BEGIN PAGE EXTRACT
Englewood, New Jersey, in the 1950s. An Italian- Irish working-class family. Salvatore ran a tire business; Helen taught high school drama and directed at community theaters; and Ellen — the eldest of their six kids, the responsible one — got stuck with much of the housework. “Saturday mornings were for cleaning house,” she recalls. “I had the ironing — I had to do all the white shirts for my brothers and sisters in Catholic school — and I had to clean the tub.”
Ellen was acting as a kind of surrogate mother toward her younger siblings, so when sisters Margaret and Annie appear as Ellen’s daughters in Cinderella (at Coeur d’Alene Summer Theatre, July 3-17), they’ll be falling into some old family roles.
END PAGE EXTRACT
→ EXERCISE REQUIREMENTS
In the passage about the Englewood family, what business did Salvatore run?
BEGIN PROVIDED DATA
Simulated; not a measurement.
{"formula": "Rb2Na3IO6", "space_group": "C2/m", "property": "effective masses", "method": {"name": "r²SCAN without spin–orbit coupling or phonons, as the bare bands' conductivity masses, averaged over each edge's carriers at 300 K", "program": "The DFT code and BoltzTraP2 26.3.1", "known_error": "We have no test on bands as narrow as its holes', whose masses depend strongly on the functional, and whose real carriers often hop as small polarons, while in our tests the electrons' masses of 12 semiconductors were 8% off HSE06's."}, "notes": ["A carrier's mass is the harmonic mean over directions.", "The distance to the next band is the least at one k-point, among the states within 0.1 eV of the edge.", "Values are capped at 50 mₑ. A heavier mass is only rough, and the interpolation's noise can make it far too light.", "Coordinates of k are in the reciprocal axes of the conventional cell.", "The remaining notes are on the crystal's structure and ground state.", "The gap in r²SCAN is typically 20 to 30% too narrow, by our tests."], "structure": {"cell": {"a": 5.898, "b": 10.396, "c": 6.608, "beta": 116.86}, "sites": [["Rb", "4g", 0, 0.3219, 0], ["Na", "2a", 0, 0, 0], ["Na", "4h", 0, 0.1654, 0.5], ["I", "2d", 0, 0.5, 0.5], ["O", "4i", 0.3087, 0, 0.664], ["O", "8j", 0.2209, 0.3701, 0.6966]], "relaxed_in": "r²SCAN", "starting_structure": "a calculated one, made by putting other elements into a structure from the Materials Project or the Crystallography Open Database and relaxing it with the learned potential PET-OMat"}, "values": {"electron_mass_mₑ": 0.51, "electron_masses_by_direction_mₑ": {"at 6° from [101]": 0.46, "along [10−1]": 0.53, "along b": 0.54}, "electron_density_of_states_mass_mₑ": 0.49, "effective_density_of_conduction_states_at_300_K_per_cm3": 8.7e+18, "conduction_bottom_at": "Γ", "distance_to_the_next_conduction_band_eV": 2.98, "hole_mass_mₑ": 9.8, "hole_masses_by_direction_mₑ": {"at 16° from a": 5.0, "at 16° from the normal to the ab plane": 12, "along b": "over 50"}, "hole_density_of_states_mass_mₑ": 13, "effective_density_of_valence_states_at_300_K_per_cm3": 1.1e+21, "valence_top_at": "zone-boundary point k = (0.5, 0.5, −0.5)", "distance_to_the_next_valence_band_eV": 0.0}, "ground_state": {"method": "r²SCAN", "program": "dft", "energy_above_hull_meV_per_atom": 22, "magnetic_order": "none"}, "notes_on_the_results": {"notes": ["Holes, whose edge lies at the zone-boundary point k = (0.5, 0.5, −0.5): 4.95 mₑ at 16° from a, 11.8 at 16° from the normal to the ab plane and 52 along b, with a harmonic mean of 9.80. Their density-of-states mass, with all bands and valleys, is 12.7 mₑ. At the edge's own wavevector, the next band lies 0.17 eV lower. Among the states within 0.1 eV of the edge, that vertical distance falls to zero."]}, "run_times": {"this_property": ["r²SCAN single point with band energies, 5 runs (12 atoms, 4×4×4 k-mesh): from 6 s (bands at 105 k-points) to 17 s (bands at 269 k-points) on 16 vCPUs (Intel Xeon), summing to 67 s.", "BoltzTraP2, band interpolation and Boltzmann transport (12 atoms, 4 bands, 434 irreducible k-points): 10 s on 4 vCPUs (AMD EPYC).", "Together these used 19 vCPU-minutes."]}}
END PROVIDED DATA
→ OUTPUT FOR THIS EXERCISE
A tire business.